The Emotionally Fourteen Rating
Frequent bloody, realistic and violent murder – including some flashbacks to the Crusades.
Sex/Nudity: Several scenes take place in a whorehouse, but most of the nookie is unseen.
Swearing: Some fucks, and a couple of bastards. That’s a good name for a band, actually.
Summary: Maitland has done it again. Head and shoulders above The Owl Killers, and on a level pegging with Company of Liars. Well worth a look for lovers of both historical fiction, and fantasy. 10/10
Star Wars - Clone Wars Gambit: Stealth
Karen Miller
Arrow Books
Available Now - £7.99 (Paperback)
Review by Rob Wade

Get this in the E14 Store for £5.49

A pastoral planet, Lanteeb wants only to be left alone to survive - but it is the source of what could be one of the most devastatingly destructive weapons ever. If this potential weapon were to fall into the hands of the Separatists, uncounted worlds would fall. But should the Republic succeed in destroying it first, one world that needs it to survive will be annihilated. A frightening dilemma that Obi-Wan and Anakin will have to untangle, if they can get in and out of the occupied planet alive...
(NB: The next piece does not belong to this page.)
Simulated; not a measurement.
{"formula": "Ni3Se2", "space_group": "R32", "property": "band gap", "method": {"name": "HSE06, without phonons or spin–orbit coupling", "program": "dft", "known_error": "In our tests HSE06 closed several narrow gaps, of up to 0.3 eV, and an optical one of 0.75 eV. A zero can also be false where the real crystal has a lower symmetry."}, "notes": ["The calculation keeps the crystal's symmetry, so it could miss a gap that needs orbitals or charges to order, or atoms to pair."], "values": {"band_gap_eV": 0.0}, "structure": {"cell": {"a": 5.978, "c": 7.202}, "sites": [["Ni", "9d", 0.2473, 0, 0], ["Se", "6c", 0, 0, 0.2575]], "relaxed_in": "r²SCAN", "starting_structure": "a measured one from the Crystallography Open Database"}, "ground_state": {"method": "r²SCAN", "program": "dft", "energy_above_hull_meV_per_atom": 0, "band_gap_eV": 0.0, "magnetic_order": "none"}, "run_times": {"this_property": ["HSE06 single point with band energies (5 atoms, 256 k-points, bands at 4 k-points): 34 s on 16 vCPUs (AMD EPYC).", "HSE06 single point (5 atoms, 256 k-points): 18 s on 16 vCPUs (AMD EPYC).", "Together these used 14 vCPU-minutes."]}}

The first part of a two-book series, Stealth deals heavily with the arrival of Obi-Wan and Anakin on Lanteeb, after a considerable amount of the book spent dealing with the backstory behind why they’re going in the first place. The book opens with a fast-paced space and land battle at Kothlis, a vital Republic planet that they are reluctant to part with for strategic purposes. It’s a good introduction to the book, and gets you hooked effectively.

However, once you’re in, you do have to put up with a fair bit of build-up, as the first half of the book deals with the Kothlis battle followed by Bail Organa roping Obi-Wan into checking out what starts off as a hunch but then becomes less than a hunch when evidence is provided. Pretty standard detective fare, but in this case with The Force. I found myself particularly enjoying the detective stuff on Lanteeb when they first arrive.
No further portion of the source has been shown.